**Directions**
Find the line with "ThIrP (thorium iridium" and the line with "La-Sc-Al compound LaScAl2" in the entries below; output exactly those two lines, every line between them, and no others.

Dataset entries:
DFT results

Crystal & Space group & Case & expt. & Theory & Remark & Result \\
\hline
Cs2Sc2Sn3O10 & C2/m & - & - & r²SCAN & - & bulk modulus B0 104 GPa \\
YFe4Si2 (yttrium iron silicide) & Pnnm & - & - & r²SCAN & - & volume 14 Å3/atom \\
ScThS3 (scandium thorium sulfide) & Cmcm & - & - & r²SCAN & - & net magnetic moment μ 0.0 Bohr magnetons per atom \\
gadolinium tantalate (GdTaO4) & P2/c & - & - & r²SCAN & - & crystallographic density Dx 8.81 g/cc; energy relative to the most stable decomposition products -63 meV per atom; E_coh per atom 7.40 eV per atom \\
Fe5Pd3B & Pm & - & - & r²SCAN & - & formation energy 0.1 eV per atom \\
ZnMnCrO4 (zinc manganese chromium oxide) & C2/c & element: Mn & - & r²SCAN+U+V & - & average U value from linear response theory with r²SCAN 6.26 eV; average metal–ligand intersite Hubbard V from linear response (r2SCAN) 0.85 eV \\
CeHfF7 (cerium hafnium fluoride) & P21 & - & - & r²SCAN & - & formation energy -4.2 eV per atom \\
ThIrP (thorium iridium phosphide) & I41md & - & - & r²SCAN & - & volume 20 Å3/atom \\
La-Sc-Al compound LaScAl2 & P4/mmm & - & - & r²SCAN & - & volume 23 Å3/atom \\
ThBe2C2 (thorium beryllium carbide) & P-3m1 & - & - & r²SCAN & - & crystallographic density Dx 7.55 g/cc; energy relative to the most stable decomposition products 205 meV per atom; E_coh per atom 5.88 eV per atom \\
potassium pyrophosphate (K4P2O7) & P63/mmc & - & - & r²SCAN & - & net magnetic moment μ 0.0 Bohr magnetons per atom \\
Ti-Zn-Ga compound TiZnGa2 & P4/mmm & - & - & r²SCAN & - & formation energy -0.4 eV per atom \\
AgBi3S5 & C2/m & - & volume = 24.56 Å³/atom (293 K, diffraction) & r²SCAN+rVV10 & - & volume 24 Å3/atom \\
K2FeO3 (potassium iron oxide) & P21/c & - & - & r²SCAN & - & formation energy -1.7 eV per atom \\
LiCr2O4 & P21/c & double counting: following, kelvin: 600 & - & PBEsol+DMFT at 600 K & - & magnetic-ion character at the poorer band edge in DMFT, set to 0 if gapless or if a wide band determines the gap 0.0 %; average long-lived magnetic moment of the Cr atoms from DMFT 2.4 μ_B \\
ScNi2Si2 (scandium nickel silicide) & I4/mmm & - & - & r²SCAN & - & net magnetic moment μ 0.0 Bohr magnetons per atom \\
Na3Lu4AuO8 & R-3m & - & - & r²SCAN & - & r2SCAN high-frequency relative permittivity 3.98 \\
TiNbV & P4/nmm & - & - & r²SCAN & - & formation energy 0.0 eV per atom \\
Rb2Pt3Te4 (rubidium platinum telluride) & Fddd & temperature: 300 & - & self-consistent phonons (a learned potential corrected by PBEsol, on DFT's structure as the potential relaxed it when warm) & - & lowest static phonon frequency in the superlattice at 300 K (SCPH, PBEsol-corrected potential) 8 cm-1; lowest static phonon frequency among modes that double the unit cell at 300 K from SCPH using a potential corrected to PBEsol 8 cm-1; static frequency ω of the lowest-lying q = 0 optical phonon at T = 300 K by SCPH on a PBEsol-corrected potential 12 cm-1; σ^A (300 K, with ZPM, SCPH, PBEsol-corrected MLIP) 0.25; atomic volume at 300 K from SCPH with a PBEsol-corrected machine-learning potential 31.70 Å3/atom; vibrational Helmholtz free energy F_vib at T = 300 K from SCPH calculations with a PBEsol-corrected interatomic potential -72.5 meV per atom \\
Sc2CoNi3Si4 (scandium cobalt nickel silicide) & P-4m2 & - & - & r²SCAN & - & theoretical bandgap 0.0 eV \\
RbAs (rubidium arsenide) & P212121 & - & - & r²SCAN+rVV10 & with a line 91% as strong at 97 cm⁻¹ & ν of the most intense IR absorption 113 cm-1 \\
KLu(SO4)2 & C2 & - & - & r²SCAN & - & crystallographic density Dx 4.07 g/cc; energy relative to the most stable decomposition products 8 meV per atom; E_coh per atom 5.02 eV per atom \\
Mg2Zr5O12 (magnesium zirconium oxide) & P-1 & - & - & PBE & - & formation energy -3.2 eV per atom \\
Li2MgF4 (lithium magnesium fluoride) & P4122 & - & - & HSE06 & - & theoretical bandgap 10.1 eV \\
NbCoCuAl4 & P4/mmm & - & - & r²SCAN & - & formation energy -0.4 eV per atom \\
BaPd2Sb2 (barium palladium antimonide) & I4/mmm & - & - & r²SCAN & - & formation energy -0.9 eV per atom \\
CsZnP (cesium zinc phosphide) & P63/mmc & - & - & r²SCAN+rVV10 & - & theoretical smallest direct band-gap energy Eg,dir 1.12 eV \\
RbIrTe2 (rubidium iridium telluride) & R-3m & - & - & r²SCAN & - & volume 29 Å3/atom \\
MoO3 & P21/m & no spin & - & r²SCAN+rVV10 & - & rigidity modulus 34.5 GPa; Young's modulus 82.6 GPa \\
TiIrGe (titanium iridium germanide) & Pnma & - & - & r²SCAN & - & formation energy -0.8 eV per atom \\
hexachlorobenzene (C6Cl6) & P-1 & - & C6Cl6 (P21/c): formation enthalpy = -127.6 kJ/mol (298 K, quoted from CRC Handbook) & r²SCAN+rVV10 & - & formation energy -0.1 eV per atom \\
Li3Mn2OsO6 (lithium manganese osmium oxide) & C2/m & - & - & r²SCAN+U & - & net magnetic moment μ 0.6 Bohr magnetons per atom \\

**Solution to this task**
ThIrP (thorium iridium phosphide) & I41md & - & - & r²SCAN & - & volume 20 Å3/atom \\
La-Sc-Al compound LaScAl2 & P4/mmm & - & - & r²SCAN & - & volume 23 Å3/atom \\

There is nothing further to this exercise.